Despite the ‘freedom’ in the West, finding a reliable marriage partner conforming to some Islamic norms is a nightmare for most individuals and their families. All sorts of methods have been tried, Marriage Bureaus, Newspaper Advertisements (still very popular), word of mouth and going back to home country and ‘importing’ the partner into the country of residence. None of the methods have worked particularly well. Divorce rate is steadily on the increase.
With the Computer Revolution, young Muslims have come up with some innovative ideas, one of these being setting up Muslim Introduction Web-Sites through which young Muslim males and females place an Ad on the Web-site together with their e-mail address and await response from suitably interested parties directly without the involvement of parents. The COMFORT ZONE (www.ummah.net/comfort) is one such web-site which has raised hopes and controversy. More such web-sites are now accessible.

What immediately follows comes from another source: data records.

# Compression and biaxial strain: HfMo3F22, polymorph S2

The nominal charges in HfMo3F22 are Hf +4, Mo +6 and F -1.

## Compression and biaxial strain of HfMo3F22, polymorph S2

The elastic constants hold for small strains. These calculations go further, to see how the crystal stiffens under pressure, which of its bonds give way, and what it would cost to hold it to a substrate. They also follow its gap.

### The set-up

The settings and the unstrained structure are those of the elastic constants: VASP with plane waves up to 600 eV and r²SCAN+rVV10, in a cell of 52 atoms with a 4×2×2 k-mesh. There is no spin polarisation or spin–orbit coupling. Normal stresses first have the finite basis's offset taken off, which the strained cells put at 0.481 GPa, with tension positive, times the unstrained volume over the cell's own. The unstrained cell keeps a stress of 0.014 0.000 -0.009 -0.009 -0.002 -0.004 GPa, with tension positive and in the order xx, yy, zz, yz, xz, xy. All pressures, stresses and energies here are counted from the unstrained cell's. A gap is the least over the k-mesh and the two k-points at which an earlier k-mesh had its band edges, so an edge that moved elsewhere, or to another k-point that was equivalent before the strain, would be missed. The k-points are in the calculated cell's reciprocal vectors. A relaxation starts from a guess in the open learned potential PET-OMat, as far as that stays near the start, and DFT takes it to forces under 10 meV/Å, or 20 after eight points. One that doesn't get there may end by repeating its best geometry. For each point the listings have VASP's last cycle, its energy in eV and its stress, and then the largest force. The stress is in kbar, in the order xx, yy, zz, xy, yz, zx, and is positive in compression, so a tenth of the mean of the first three is a pressure in GPa. The unstrained cell's last point was:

One of the most important question that immediately arises is whether these services will be provided by genuine providers who truly conform to Islamic principles and whether the users will also conform to such principles when placing an Ad, replying to an Ad and eventually when meeting the person in person. Professor Siddiqui, a Communications professor at the University of Pennsylvania and an Islamic scholar in U.S.A., argues that monitoring such a service is essential if it is to function within the Islamic moral framework. However, the question that arises immediately is: Who would monitor such a global service on the Internet? Will it be the Sunni Muslims or the Shiaite Muslims? Will it be the fundamentalists or the liberals? Does such a service cut across Islamic guidelines on choosing a marriage partner? Some hold the opinion that it will, while others believe that this is the only way forward particularly in the west.
This paper examines the impact of such Internet services on young Muslims within the local Muslim community in Leicester and its wider implications on the Islamic traditions/faith and the likely consequences of such services in future. Some effort will also be made to examine areas in which some ‘re-thinking’ is required by Muslim scholars and Muslims living in the West.